*PROBLEM DETAILS*:
Check each statement against the passage on Eustace Conway's love list, replying yes if it agrees and no if it does not, and quote the deciding words exactly.
1. The narrator kept the list when Eustace first showed it.
2. Eustace is described as more optimistic than God.
3. Eustace is certain that he can tell when he is in love.

*READING PASSAGE*:
■ ■ ■ ■ ■

Appreciates judicial money management.

Likes to work at tasks, i.e., farm/land/garden management.

The list goes on and on. So you can see the problem. You can see how God himself might shake his head when handed such an invoice and say,
Sorry, pal, we don’t carry that in stock
. But Eustace is way more optimistic than God. And way more lonely than God, too.

When Eustace first showed me this love list, I handed it back and said, “I’m really sorry, Eustace, but this isn’t how love works.”

“I don’t know how else to
do
it,” he said, sounding, for once, helpless.

It’s true that this list testifies to how enormously unequipped Eustace Conway is when it comes to handling intimacy. Look, we all seek certain traits in a lover, but this list looked to me like a cheat-sheet for an exam that most of us don’t need to study for. Most of us don’t need to match up people’s qualities with an inventory printout; we can tell when we’re in love. But Eustace isn’t sure that he can tell. He has too few of the basic skills to face the mountains and valleys and unpredictable weather patterns of real love between flawed and wonderful human adults. He is, by his own admission, too damaged and sensitive, and I find it astonishingly brave of him to continue trying to open his heart to others at all.

Whether these troubles can be blamed on the hard-driving masculine iconography he’s absorbed from American culture or whether it’s the fallout of his traumatized childhood, I do not know. But when I see Eustace Conway heading off into the wilderness of intimacy, clutching that exhaustive checklist of his, he looks to me an awful lot like the chubby suburban guy who just bought out the Orvis catalogue for a weekend hunting trip: overpacked, underskilled, and scared to death.

■ ■ ■ ■ ■

*SOURCE INFORMATION*:
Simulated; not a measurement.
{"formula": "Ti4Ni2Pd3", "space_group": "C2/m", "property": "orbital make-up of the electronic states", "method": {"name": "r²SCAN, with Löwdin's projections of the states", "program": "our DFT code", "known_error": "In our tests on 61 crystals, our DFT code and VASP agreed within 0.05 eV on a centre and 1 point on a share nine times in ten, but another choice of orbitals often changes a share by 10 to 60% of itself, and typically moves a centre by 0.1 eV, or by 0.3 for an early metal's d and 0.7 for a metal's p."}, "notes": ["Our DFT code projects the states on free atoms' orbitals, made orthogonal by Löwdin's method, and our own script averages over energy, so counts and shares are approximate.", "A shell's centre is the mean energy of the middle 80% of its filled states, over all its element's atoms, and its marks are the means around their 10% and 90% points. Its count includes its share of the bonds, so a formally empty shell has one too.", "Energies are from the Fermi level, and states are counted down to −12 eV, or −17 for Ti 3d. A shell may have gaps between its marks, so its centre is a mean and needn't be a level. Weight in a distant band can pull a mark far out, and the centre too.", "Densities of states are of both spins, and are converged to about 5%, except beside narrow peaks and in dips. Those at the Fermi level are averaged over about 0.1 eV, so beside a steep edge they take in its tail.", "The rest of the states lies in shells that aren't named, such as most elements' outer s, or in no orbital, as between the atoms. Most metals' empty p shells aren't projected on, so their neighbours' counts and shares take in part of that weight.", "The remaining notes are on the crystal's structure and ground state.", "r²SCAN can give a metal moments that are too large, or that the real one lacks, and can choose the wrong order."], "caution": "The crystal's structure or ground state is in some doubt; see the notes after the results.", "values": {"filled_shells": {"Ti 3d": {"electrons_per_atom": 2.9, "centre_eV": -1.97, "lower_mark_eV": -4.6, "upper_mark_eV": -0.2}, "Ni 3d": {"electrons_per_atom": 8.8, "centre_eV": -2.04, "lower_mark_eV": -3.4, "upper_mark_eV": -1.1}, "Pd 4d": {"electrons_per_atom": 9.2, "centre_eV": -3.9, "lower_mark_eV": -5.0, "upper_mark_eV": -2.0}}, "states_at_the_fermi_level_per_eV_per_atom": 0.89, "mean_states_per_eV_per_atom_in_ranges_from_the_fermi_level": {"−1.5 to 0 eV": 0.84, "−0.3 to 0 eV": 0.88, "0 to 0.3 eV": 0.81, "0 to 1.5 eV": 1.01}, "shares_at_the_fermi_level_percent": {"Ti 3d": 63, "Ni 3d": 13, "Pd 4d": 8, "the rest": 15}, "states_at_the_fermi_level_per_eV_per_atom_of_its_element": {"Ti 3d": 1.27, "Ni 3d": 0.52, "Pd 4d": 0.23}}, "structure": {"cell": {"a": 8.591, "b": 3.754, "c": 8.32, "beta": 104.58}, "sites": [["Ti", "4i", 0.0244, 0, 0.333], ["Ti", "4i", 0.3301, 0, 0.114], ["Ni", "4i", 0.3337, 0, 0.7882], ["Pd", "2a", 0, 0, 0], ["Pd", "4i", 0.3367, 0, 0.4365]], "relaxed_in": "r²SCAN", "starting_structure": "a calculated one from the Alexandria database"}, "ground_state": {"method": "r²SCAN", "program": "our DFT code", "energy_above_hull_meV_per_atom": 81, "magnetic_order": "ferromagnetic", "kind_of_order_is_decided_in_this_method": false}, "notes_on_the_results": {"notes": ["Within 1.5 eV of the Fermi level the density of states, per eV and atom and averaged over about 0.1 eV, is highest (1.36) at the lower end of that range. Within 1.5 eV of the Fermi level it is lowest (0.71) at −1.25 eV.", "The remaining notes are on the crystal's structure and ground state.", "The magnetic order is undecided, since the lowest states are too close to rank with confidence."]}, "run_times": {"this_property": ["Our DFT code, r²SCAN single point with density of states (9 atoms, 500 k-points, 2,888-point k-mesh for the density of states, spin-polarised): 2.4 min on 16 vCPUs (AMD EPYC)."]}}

■ ■ ■ ■ ■

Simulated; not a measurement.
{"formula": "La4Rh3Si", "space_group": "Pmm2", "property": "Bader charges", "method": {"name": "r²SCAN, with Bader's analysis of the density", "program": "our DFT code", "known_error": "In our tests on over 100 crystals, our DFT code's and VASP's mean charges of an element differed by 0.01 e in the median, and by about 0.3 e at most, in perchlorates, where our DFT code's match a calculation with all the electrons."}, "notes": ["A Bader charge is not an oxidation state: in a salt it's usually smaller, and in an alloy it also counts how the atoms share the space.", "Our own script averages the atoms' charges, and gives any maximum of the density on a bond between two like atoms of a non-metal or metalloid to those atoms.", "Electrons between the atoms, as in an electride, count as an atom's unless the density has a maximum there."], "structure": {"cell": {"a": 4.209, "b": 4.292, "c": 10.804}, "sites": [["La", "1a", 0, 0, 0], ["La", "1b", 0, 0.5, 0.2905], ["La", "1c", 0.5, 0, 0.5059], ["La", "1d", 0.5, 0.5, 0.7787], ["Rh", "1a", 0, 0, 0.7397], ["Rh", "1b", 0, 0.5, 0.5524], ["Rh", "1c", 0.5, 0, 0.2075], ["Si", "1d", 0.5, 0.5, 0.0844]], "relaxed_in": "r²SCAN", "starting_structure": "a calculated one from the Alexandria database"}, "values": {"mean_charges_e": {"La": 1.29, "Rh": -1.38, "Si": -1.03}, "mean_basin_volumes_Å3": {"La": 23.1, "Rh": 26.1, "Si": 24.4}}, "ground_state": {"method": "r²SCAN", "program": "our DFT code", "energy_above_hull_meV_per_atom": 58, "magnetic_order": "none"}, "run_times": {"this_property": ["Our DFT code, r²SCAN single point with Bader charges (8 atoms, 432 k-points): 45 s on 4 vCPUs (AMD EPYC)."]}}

■ ■ ■ ■ ■

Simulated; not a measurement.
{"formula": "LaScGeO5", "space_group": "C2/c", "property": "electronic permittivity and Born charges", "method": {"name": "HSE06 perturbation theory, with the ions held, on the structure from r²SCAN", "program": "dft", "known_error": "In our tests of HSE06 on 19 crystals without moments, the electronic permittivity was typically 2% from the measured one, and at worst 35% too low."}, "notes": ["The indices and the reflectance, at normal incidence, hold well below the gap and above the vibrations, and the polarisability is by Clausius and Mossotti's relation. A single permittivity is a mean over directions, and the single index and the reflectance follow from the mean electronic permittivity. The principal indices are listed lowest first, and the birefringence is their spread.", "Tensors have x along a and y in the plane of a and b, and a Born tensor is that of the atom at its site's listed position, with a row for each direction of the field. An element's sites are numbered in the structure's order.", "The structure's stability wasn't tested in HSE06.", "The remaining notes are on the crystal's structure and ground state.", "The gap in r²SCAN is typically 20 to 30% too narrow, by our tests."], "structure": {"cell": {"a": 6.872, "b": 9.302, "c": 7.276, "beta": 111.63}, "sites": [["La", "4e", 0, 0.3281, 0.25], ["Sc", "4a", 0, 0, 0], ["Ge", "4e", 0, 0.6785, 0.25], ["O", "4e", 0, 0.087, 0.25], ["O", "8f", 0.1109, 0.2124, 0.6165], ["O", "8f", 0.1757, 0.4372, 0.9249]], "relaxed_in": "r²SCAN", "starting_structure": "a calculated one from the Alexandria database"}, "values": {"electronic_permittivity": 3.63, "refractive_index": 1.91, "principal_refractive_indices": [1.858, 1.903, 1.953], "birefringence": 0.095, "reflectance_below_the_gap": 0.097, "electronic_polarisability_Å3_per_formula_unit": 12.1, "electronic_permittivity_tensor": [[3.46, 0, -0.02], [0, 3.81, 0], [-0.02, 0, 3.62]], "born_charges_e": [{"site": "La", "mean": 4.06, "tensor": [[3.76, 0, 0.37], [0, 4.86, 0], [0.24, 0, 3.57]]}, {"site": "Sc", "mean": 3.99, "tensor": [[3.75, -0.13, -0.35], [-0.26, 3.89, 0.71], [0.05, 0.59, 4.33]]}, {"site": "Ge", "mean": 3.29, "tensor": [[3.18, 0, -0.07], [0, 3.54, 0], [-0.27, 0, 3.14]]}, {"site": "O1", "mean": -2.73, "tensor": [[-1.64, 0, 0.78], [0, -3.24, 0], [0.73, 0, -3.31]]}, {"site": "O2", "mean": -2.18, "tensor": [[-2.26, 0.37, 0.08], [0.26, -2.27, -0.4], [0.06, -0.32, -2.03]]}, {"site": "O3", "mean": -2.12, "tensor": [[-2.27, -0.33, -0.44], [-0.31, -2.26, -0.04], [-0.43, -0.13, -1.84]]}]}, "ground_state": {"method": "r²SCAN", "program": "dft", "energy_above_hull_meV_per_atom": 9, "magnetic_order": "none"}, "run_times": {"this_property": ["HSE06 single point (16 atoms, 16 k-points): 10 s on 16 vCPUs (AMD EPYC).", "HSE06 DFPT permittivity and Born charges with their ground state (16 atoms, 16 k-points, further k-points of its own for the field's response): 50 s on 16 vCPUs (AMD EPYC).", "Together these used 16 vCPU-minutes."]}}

■ ■ ■ ■ ■

*ANSWER FOR THIS EXERCISE*:
1. No: "I handed it back"
2. Yes: "Eustace is way more optimistic than God"
3. No: "Eustace isn’t sure that he can tell"